First, as soon as the first update takes place, the row, as originally entered, is lost because the update overwrites the row. So we lose the information that was true of the policy on the date it became effective. Next, considering the entire row as a single unit of data, all updates but the most recent one are also lost, including even the knowledge of whether or not there were any previous updates. Sometimes this is acceptable; but sometimes it is not.
Note: this may suggest that we should manage versions at the level of individual row/columns, not at the level of entire rows. Although that would certainly be possible, we believe that the same semantics can be supported by versioning entire rows, and at a lower overall system cost. We will not consider row/column level versioning in the remainder of these articles.
Now we will consider a more stringent business requirement for history.
{BR-3}. Support {BR-2}, and also keep a complete queryable history on policies, i.e., on all inserts, updates and deletes to all policies.
As our history taxonomy indicates, our first choice is to keep this history as a chronological record of either events or states. We could keep an event-based history of changes to policies by adding a row to the Policy table each time a new policy was created, and after that keeping a transaction table in which each transaction was an update or delete to the policy.
Event-based history is most appropriately used to manage changes to metric values of relationships among persistent objects, values such as counts, quantities and amounts. These relationships that contain metrics are often called balances. Each change to a relationship metric is recorded as a transaction, and in the traditional star schema design, each transaction contains a date, the change to each metric, and a foreign key to each object that is affected by the transaction, objects such as customers, products, suppliers and so on.
However, event-based history is not appropriate for managing changes to non-metric values of persistent objects. For them, state-based history is the preferred option. Because we have chosen to keep a state-based history of policies, we must now decide whether to do so using snapshots or versions. Snapshots are the preferred method for recording the coordinated history of many rows, usually across many tables, as of a single point in time. However, if the same column in the same row is updated more than once between snapshots, only the last update will be captured. Therefore, since the business requirement is to track all changes to policies, we must do so using versions.
What Version Tables Version
Before we dive into the details of managing versioned history, we must first understand what is being logically inserted, updated and deleted in versioned tables. It is not versions. It is the objects they are versions of. The physical insertion of a version logically inserts, updates or deletes an object, and does so in the following way.
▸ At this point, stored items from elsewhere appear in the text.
At the ML-r²SCAN level, ZnMnTeS (R3m) shows a CBM effective mass of 1.61 m0.

According to ML-r2SCAN+rVV10, LiBiCl4 (C2/c) has a CBM effective mass of 1.58 m0.

At the ML-r2SCAN, without spin-orbit coupling, over all directions level, spinel CdIn2S4 shows a CBM effective mass of 0.176 m0.

At the ML-r²SCAN level, Sn2SiO6 (P42/mnm) shows a CBM effective mass of 0.30 m0.

At the ML-r2SCAN+rVV10 level, Tl3TeSe3Cl (R3m) shows a CBM effective mass of 0.38 m0.

At the ML-r²SCAN level, Zr3Sc3Ga4N11 (I41/a) shows a CBM effective mass of 0.71 m0.

At the ML-r2SCAN+U level, Ba2InWO6 (I4/mmm) shows a CBM effective mass of 2.63 m0.

According to ML-r2SCAN+rVV10, Na3TaS4 (Pnma) has a CBM effective mass of 2.66 m0.

At the ML-r2SCAN+U+rVV10 level, NaGaUCl6 (P-31c) shows a CBM effective mass of 29 m0.

According to ML-r2SCAN+rVV10, Cs2OsBrCl5 (I4mm) has a CBM effective mass of 12.2 m0.

According to ML-r2SCAN+rVV10, Hg3S2I2 (Imma) has a CBM effective mass of 0.254 m0.

At the ML-r2SCAN+rVV10 level, PbIn2I8 (C2/m) shows a CBM effective mass of 0.65 m0.

According to ML-r2SCAN+U, MgBa2O4 (R-3m) has a CBM effective mass of 1.06 m0.

According to ML-r2SCAN+U, SrBiCr2O6 (P1) has a CBM effective mass of 3.6 m0.

At the ML-r²SCAN level, Mg2Zn3Te5 (C2) shows a CBM effective mass of 0.161 m0.

At the ML-r2SCAN+rVV10 level, SnAs4Te7 (P-3m1) shows a CBM effective mass of 0.177 m0.

According to ML-r²SCAN, CsRbNpO4 (I4mm) has a CBM effective mass of 2.21 m0.

At the ML-r2SCAN+rVV10 level, C22H30N4O12Ga3 (P-1) shows a CBM effective mass of 18.1 m0.

At the ML-r²SCAN level, C6H12N6O10Zn (P-1) shows a CBM effective mass of 13.1 m0.

At the ML-r2SCAN+rVV10 level, Zn2H3ClCuN (Pnma) shows a CBM effective mass of 0.42 m0.

According to ML-r2SCAN+rVV10, C14H14FPO2 (P-1) has a CBM effective mass of 7.0 m0.

According to ML-r²SCAN, MgReH9 (Pm-3m) has a CBM effective mass of 0.78 m0.

At the ML-r2SCAN+U level, LiScSi2O6 clinopyroxene (P21/c) shows a CBM effective mass of 9.0 m0.

At the ML-r²SCAN level, Rb2Al(SO4)F3 (Pbcn) shows a CBM effective mass of 0.53 m0.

- The physical insert of the first version for a policy is a logical insert of that object, i.e., that policy.
- The physical insert of subsequent versions for that policy, which are not designated as a logical delete of the policy, are logical updates of the policy.
- The physical insert of a version marked as a logical delete logically deletes the policy.
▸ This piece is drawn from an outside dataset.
monoclinic Nb3GdO9 (C2/m), T = 300 K; ML-DFT (r2SCAN); constant-volume heat capacity 2.5 MJ/(m³ K)
triclinic C17H16N2O4 (P-1); ML-r2SCAN+rVV10 shifted to the HSE06 gap; RI at 589 nm 1.9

Note that "object" is being used here in the sense of "anything that persists over time," not in its narrower object-oriented sense. Customers, products, suppliers, contracts, employees, facilities, inventories, packages, invoices, purchase orders - all these are objects. For the most part, we are using insurance policies as illustrative objects in these articles.
A Policy Version Table
Each row in the original Policy table represents a policy (of course). But no row in the Policy Version table represents a policy! Instead, each row represents what we know about what a policy looked like during a designated period of time.
Multiple rows on the Policy Version table may have the same policy-nbr, of course. If this were a Policy table, that would be an error. But on a Policy Version table, it is not an error. On a Policy Version table, those rows, and only those rows, with a given policy number are versions of that policy. Those rows, and only those rows, contain information about that policy during a period of time.
So a version is a timeslice of an object. It is not the object itself. A complete sequenced set of versions is a full timeline for an object.
Since none of these rows in the Policy Version table represent policies, where are the rows that do? If this table is not a table of policies, where is that table?
The answer is that, on our implementation of versioned history, there is no Policy table. The reason is that we don't need one. For any point in time during which a policy was a policy, we can retrieve a row from the Policy Version table that represents the policy as of that point in time. The first row in the Policy Version table for a policy shows what the policy was like when it became effective. Subsequent rows show what the policy was like after each of the changes that happened to it and until the next one happened. If the Policy terminated, there is a version for that event also.